DIRECTIONS FOR THIS TASK:
If a line below includes the string "symmetry", copy it.

***** RECORDED INFORMATION *****

Simulation summary

Task: estimate the MACE-MPA-0 (machine-learned potential) result for Au₂Cu₂InSb (I4mm, No. 107) (remark: without LO-TO splitting).
Answer: highest-frequency Γ mode without LO–TO splitting 157 cm-1

Q: What does PET-OMAD-S (machine-learned potential) give for In₇AlN₈ (Pm, No. 6) (remark: without LO-TO splitting)?
A: The highest-frequency Γ mode without LO–TO splitting is 661 cm-1.

Task: estimate the DFT-PBE result for CsRb (P4/mmm, No. 123) ((001) in-plane biaxial strain of -1.2%) (remark: without LO-TO splitting).
Answer: highest-frequency Γ mode without LO–TO splitting 44 cm-1

Q: What does PET-MAD-S 1.6 (machine-learned potential) give for Hf₂VCN₂ (Immm, No. 71) (remark: without LO-TO splitting)?
A: The highest-frequency Γ mode without LO–TO splitting is 686 cm-1.

Q: What does DFT-PBE give for L12 Pt3Sn (Pm-3m) (at 5 GPa) (remark: without LO-TO splitting)?
A: The highest-frequency Γ mode without LO–TO splitting is 175 cm-1.

Task: estimate the DFT-PBE result for CdIn₄As₄Te (R3m, No. 160) (remark: without LO-TO splitting).
Answer: highest-frequency Γ mode without LO–TO splitting 208 cm-1

Q: What does DFT-PBEsol give for KLaTi₂O₆ (P4/mmm, No. 123) (initial symmetry: Cm (No. 8)) (remark: without LO-TO splitting)?
A: The highest-frequency Γ mode without LO–TO splitting is 737 cm-1.

Q: What does DFT-PBE give for NbW₂ (I4/mmm, No. 139) ((001) in-plane biaxial strain of +1.6%) (remark: without LO-TO splitting)?
A: The highest-frequency Γ mode without LO–TO splitting is 245 cm-1.

Q: What does DFT-PBEsol give for α-Zr (P63/mmc) (remark: without LO-TO splitting)?
A: The highest-frequency Γ mode without LO–TO splitting is 160 cm-1.

Q: What does PET-OMat-S (machine-learned potential) give for Ta₇NbC₈ (C2/m, No. 12) (remark: without LO-TO splitting)?
A: The highest-frequency Γ mode without LO–TO splitting is 652 cm-1.

Q: What does PBE+D3(BJ) give for γ-indium(II) selenide (R3m, No. 160) (-3% strain along the [0001] axis, no transverse cell relaxation) (remark: without LO-TO splitting)?
A: The highest-frequency Γ mode without LO–TO splitting is 225 cm-1.
In experiments on unstrained InSe (gamma (layered), R3m), the highest zone-centre phonon is 227 cm⁻¹ (Raman).

Task: estimate the SevenNet-0 (machine-learned potential) result for SnWO₅ (I4mm, No. 107) (remark: without LO-TO splitting).
Answer: highest-frequency Γ mode without LO–TO splitting 988 cm-1

Q: What does MACE-MPA-0 (machine-learned potential) give for α-GeTe (R3m) (at 6 GPa) (remark: doubtful; without LO-TO splitting)?
A: The highest-frequency Γ mode without LO–TO splitting is 78 cm-1.
Experiment gives GeTe (R3m) at ambient pressure a highest zone-centre phonon of 123 cm⁻¹ (Raman).

Task: estimate the PBE+D3(BJ) result for S (P3221) (remark: without LO-TO splitting).
Answer: highest-frequency Γ mode without LO–TO splitting 464 cm-1
In experiments on S (Fddd), the highest zone-centre phonon is 477 cm⁻¹ (the highest of the modes with A_g symmetry, below 20 K, by vibrational spectroscopy).

Task: estimate the SevenNet-l3i5 (machine-learned potential) result for SrZn₂CO (P3m1, No. 156) (remark: without LO-TO splitting).
Answer: highest-frequency Γ mode without LO–TO splitting 574 cm-1

Task: estimate the SevenNet-l3i5 (machine-learned potential) result for RbKZn₂F₆ (P4/mmm, No. 123) (remark: without LO-TO splitting).
Answer: highest-frequency Γ mode without LO–TO splitting 407 cm-1

Task: estimate the DFT-PBEsol result for Li₂TaNbO₆ (P4/mmm, No. 123) (remark: without LO-TO splitting).
Answer: highest-frequency Γ mode without LO–TO splitting 910 cm-1

Q: What does DFT (r2SCAN) give for cubic Laves phase CaIr₂ (remark: without LO-TO splitting)?
A: The highest-frequency Γ mode without LO–TO splitting is 238 cm-1.

Task: estimate the PET-OMat-S (machine-learned potential) result for MnFePd₃Ni₃ (Amm2, No. 38) (remark: without LO-TO splitting).
Answer: highest-frequency Γ mode without LO–TO splitting 249 cm-1

Q: What does CHGNet 0.3.0 (machine-learned potential) give for a 2D form of WSeTe (-1% in-plane biaxial strain) (remark: without LO-TO splitting)?
A: The highest-frequency Γ mode without LO–TO splitting is 230 cm-1.

Q: What does DFT-PBE give for zinc silicon nitride (R3m, No. 160) (remark: without LO-TO splitting)?
A: The highest-frequency Γ mode without LO–TO splitting is 985 cm-1.

Task: estimate the DFT (r2SCAN) result for TiC₂O₆ (C222, No. 21) (remark: without LO-TO splitting).
Answer: highest-frequency Γ mode without LO–TO splitting 1247 cm-1

Q: What does MACE-MPA-0 (machine-learned potential) give for Ag2GaAlS4 (I-4) (remark: without LO-TO splitting)?
A: The highest-frequency Γ mode without LO–TO splitting is 407 cm-1.

Q: What does MACE-MPA-0 (machine-learned potential) give for MgCu₇O₈ (Pm, No. 6) (remark: without LO-TO splitting)?
A: The highest-frequency Γ mode without LO–TO splitting is 534 cm-1.

Task: estimate the DFT-PBE result for CsCu₂Br₃ (Cmcm, No. 63) (remark: without LO-TO splitting).
Answer: highest-frequency Γ mode without LO–TO splitting 200 cm-1

Task: estimate the PET-MAD-S 1.6 (machine-learned potential) result for As₃Se₂S (P-3m1, No. 164) (remark: without LO-TO splitting).
Answer: highest-frequency Γ mode without LO–TO splitting 199 cm-1

Q: What does SevenNet-l3i5 (machine-learned potential) give for Al2Ta (P6/mmm) (remark: without LO-TO splitting)?
A: The highest-frequency Γ mode without LO–TO splitting is 402 cm-1.

Task: estimate the DFT-PBEsol result for L12 Pd₃Au (under biaxial strain of +2% in the (110) plane, other dimensions fixed) (remark: without LO-TO splitting).
Answer: highest-frequency Γ mode without LO–TO splitting 191 cm-1

Q: What does SevenNet-0 (machine-learned potential) give for RuSi2 (Fm-3m) (remark: without LO-TO splitting)?
A: The highest-frequency Γ mode without LO–TO splitting is 255 cm-1.

Task: estimate the PET-MAD-S 1.6 (machine-learned potential) result for GaAlN2 (R3m) (+3% biaxial strain in the (0001) plane, other dimensions held) (remark: without LO-TO splitting).
Answer: highest-frequency Γ mode without LO–TO splitting 694 cm-1

Task: estimate the PBE+D3 result for rock-salt AgCl (Fm-3m) (remark: without LO-TO splitting).
Answer: highest-frequency Γ mode without LO–TO splitting 105 cm-1
When it is measured, the highest zone-centre phonon is 105 cm⁻¹ (290 K, far-infrared reflection).

Task: estimate the DFT-PBEsol result for wurtzite aluminum monophosphide (P6₃mc, No. 186) (uniaxially strained by +2% along [11-20]) (remark: without LO-TO splitting).
Answer: highest-frequency Γ mode without LO–TO splitting 428 cm-1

*****

YOUR SOLUTION:
Q: What does DFT-PBEsol give for KLaTi₂O₆ (P4/mmm, No. 123) (initial symmetry: Cm (No. 8)) (remark: without LO-TO splitting)?
In experiments on S (Fddd), the highest zone-centre phonon is 477 cm⁻¹ (the highest of the modes with A_g symmetry, below 20 K, by vibrational spectroscopy).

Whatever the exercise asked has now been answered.